THE PROBLEM – Please write out the data exactly, line by line.

DATASET CONTENT –
▬▬▬
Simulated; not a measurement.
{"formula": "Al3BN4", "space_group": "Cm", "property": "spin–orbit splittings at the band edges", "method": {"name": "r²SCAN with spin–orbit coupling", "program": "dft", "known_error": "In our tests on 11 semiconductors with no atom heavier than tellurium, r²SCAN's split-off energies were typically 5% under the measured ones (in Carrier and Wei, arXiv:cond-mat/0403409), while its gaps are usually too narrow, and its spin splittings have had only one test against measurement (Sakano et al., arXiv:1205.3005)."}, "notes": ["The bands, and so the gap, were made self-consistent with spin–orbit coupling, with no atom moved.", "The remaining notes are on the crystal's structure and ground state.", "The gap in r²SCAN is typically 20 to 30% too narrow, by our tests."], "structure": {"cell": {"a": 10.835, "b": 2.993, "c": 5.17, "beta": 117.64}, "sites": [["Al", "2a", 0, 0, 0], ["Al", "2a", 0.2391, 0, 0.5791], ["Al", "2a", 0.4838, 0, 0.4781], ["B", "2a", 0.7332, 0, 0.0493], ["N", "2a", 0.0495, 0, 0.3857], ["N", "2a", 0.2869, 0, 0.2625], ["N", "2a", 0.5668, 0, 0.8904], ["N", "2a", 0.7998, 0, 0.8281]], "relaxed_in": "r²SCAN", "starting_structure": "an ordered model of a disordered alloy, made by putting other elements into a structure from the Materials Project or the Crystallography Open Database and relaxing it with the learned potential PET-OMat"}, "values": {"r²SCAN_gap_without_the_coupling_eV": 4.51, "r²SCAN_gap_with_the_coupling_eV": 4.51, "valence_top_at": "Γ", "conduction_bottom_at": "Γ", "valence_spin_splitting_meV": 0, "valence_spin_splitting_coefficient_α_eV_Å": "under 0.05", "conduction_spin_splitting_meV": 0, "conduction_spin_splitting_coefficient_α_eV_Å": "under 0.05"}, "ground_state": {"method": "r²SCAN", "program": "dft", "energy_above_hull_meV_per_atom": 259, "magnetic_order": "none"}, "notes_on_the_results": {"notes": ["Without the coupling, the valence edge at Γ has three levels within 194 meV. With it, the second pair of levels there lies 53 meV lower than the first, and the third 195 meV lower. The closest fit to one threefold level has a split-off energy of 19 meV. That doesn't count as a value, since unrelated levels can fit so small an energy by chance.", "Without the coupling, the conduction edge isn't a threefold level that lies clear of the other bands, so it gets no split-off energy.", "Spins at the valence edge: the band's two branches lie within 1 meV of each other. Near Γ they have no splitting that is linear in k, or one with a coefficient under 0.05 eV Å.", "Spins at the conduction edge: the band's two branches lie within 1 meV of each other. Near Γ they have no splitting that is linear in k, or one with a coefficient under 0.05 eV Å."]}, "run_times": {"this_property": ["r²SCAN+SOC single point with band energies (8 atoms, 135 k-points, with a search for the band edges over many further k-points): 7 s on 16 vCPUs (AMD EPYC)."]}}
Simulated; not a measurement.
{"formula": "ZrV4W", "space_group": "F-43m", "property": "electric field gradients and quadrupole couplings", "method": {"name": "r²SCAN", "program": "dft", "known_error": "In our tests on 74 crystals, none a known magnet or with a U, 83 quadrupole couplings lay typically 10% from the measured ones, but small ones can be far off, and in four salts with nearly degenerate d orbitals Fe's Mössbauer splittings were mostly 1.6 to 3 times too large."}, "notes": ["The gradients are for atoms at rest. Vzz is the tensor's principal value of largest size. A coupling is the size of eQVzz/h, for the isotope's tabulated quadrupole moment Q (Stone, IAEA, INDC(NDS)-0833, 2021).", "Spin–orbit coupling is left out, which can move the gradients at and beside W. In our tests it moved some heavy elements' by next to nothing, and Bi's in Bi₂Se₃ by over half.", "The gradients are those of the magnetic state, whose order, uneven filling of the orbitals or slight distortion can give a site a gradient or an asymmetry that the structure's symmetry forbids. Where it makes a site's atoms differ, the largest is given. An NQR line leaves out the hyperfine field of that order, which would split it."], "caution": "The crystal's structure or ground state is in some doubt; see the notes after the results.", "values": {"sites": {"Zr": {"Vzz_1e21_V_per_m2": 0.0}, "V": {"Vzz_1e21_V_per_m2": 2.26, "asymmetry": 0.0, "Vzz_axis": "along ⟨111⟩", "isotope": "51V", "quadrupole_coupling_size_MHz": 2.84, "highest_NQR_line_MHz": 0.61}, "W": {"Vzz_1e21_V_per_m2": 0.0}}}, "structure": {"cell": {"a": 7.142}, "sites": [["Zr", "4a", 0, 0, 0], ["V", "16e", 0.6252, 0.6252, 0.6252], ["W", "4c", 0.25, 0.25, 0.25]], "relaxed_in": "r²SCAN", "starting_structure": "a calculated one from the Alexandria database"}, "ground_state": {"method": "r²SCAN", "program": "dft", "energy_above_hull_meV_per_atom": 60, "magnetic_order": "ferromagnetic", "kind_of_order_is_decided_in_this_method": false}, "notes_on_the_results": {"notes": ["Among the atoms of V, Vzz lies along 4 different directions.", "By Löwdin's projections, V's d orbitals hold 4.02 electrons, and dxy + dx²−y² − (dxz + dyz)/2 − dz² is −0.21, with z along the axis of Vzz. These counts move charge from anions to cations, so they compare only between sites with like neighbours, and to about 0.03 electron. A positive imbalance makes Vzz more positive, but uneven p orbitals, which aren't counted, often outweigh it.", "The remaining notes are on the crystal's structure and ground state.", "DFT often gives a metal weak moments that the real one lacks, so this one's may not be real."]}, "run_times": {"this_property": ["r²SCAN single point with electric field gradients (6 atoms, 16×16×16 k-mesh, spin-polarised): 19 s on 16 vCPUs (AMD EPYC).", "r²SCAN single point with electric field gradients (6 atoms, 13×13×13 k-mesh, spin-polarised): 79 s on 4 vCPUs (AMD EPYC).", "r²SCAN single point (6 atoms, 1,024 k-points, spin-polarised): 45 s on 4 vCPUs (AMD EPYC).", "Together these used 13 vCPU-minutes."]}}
▬▬▬
YOUR SOLUTION –
Simulated; not a measurement.
{"formula": "Al3BN4", "space_group": "Cm", "property": "spin–orbit splittings at the band edges", "method": {"name": "r²SCAN with spin–orbit coupling", "program": "dft", "known_error": "In our tests on 11 semiconductors with no atom heavier than tellurium, r²SCAN's split-off energies were typically 5% under the measured ones (in Carrier and Wei, arXiv:cond-mat/0403409), while its gaps are usually too narrow, and its spin splittings have had only one test against measurement (Sakano et al., arXiv:1205.3005)."}, "notes": ["The bands, and so the gap, were made self-consistent with spin–orbit coupling, with no atom moved.", "The remaining notes are on the crystal's structure and ground state.", "The gap in r²SCAN is typically 20 to 30% too narrow, by our tests."], "structure": {"cell": {"a": 10.835, "b": 2.993, "c": 5.17, "beta": 117.64}, "sites": [["Al", "2a", 0, 0, 0], ["Al", "2a", 0.2391, 0, 0.5791], ["Al", "2a", 0.4838, 0, 0.4781], ["B", "2a", 0.7332, 0, 0.0493], ["N", "2a", 0.0495, 0, 0.3857], ["N", "2a", 0.2869, 0, 0.2625], ["N", "2a", 0.5668, 0, 0.8904], ["N", "2a", 0.7998, 0, 0.8281]], "relaxed_in": "r²SCAN", "starting_structure": "an ordered model of a disordered alloy, made by putting other elements into a structure from the Materials Project or the Crystallography Open Database and relaxing it with the learned potential PET-OMat"}, "values": {"r²SCAN_gap_without_the_coupling_eV": 4.51, "r²SCAN_gap_with_the_coupling_eV": 4.51, "valence_top_at": "Γ", "conduction_bottom_at": "Γ", "valence_spin_splitting_meV": 0, "valence_spin_splitting_coefficient_α_eV_Å": "under 0.05", "conduction_spin_splitting_meV": 0, "conduction_spin_splitting_coefficient_α_eV_Å": "under 0.05"}, "ground_state": {"method": "r²SCAN", "program": "dft", "energy_above_hull_meV_per_atom": 259, "magnetic_order": "none"}, "notes_on_the_results": {"notes": ["Without the coupling, the valence edge at Γ has three levels within 194 meV. With it, the second pair of levels there lies 53 meV lower than the first, and the third 195 meV lower. The closest fit to one threefold level has a split-off energy of 19 meV. That doesn't count as a value, since unrelated levels can fit so small an energy by chance.", "Without the coupling, the conduction edge isn't a threefold level that lies clear of the other bands, so it gets no split-off energy.", "Spins at the valence edge: the band's two branches lie within 1 meV of each other. Near Γ they have no splitting that is linear in k, or one with a coefficient under 0.05 eV Å.", "Spins at the conduction edge: the band's two branches lie within 1 meV of each other. Near Γ they have no splitting that is linear in k, or one with a coefficient under 0.05 eV Å."]}, "run_times": {"this_property": ["r²SCAN+SOC single point with band energies (8 atoms, 135 k-points, with a search for the band edges over many further k-points): 7 s on 16 vCPUs (AMD EPYC)."]}}
Simulated; not a measurement.
{"formula": "ZrV4W", "space_group": "F-43m", "property": "electric field gradients and quadrupole couplings", "method": {"name": "r²SCAN", "program": "dft", "known_error": "In our tests on 74 crystals, none a known magnet or with a U, 83 quadrupole couplings lay typically 10% from the measured ones, but small ones can be far off, and in four salts with nearly degenerate d orbitals Fe's Mössbauer splittings were mostly 1.6 to 3 times too large."}, "notes": ["The gradients are for atoms at rest. Vzz is the tensor's principal value of largest size. A coupling is the size of eQVzz/h, for the isotope's tabulated quadrupole moment Q (Stone, IAEA, INDC(NDS)-0833, 2021).", "Spin–orbit coupling is left out, which can move the gradients at and beside W. In our tests it moved some heavy elements' by next to nothing, and Bi's in Bi₂Se₃ by over half.", "The gradients are those of the magnetic state, whose order, uneven filling of the orbitals or slight distortion can give a site a gradient or an asymmetry that the structure's symmetry forbids. Where it makes a site's atoms differ, the largest is given. An NQR line leaves out the hyperfine field of that order, which would split it."], "caution": "The crystal's structure or ground state is in some doubt; see the notes after the results.", "values": {"sites": {"Zr": {"Vzz_1e21_V_per_m2": 0.0}, "V": {"Vzz_1e21_V_per_m2": 2.26, "asymmetry": 0.0, "Vzz_axis": "along ⟨111⟩", "isotope": "51V", "quadrupole_coupling_size_MHz": 2.84, "highest_NQR_line_MHz": 0.61}, "W": {"Vzz_1e21_V_per_m2": 0.0}}}, "structure": {"cell": {"a": 7.142}, "sites": [["Zr", "4a", 0, 0, 0], ["V", "16e", 0.6252, 0.6252, 0.6252], ["W", "4c", 0.25, 0.25, 0.25]], "relaxed_in": "r²SCAN", "starting_structure": "a calculated one from the Alexandria database"}, "ground_state": {"method": "r²SCAN", "program": "dft", "energy_above_hull_meV_per_atom": 60, "magnetic_order": "ferromagnetic", "kind_of_order_is_decided_in_this_method": false}, "notes_on_the_results": {"notes": ["Among the atoms of V, Vzz lies along 4 different directions.", "By Löwdin's projections, V's d orbitals hold 4.02 electrons, and dxy + dx²−y² − (dxz + dyz)/2 − dz² is −0.21, with z along the axis of Vzz. These counts move charge from anions to cations, so they compare only between sites with like neighbours, and to about 0.03 electron. A positive imbalance makes Vzz more positive, but uneven p orbitals, which aren't counted, often outweigh it.", "The remaining notes are on the crystal's structure and ground state.", "DFT often gives a metal weak moments that the real one lacks, so this one's may not be real."]}, "run_times": {"this_property": ["r²SCAN single point with electric field gradients (6 atoms, 16×16×16 k-mesh, spin-polarised): 19 s on 16 vCPUs (AMD EPYC).", "r²SCAN single point with electric field gradients (6 atoms, 13×13×13 k-mesh, spin-polarised): 79 s on 4 vCPUs (AMD EPYC).", "r²SCAN single point (6 atoms, 1,024 k-points, spin-polarised): 45 s on 4 vCPUs (AMD EPYC).", "Together these used 13 vCPU-minutes."]}}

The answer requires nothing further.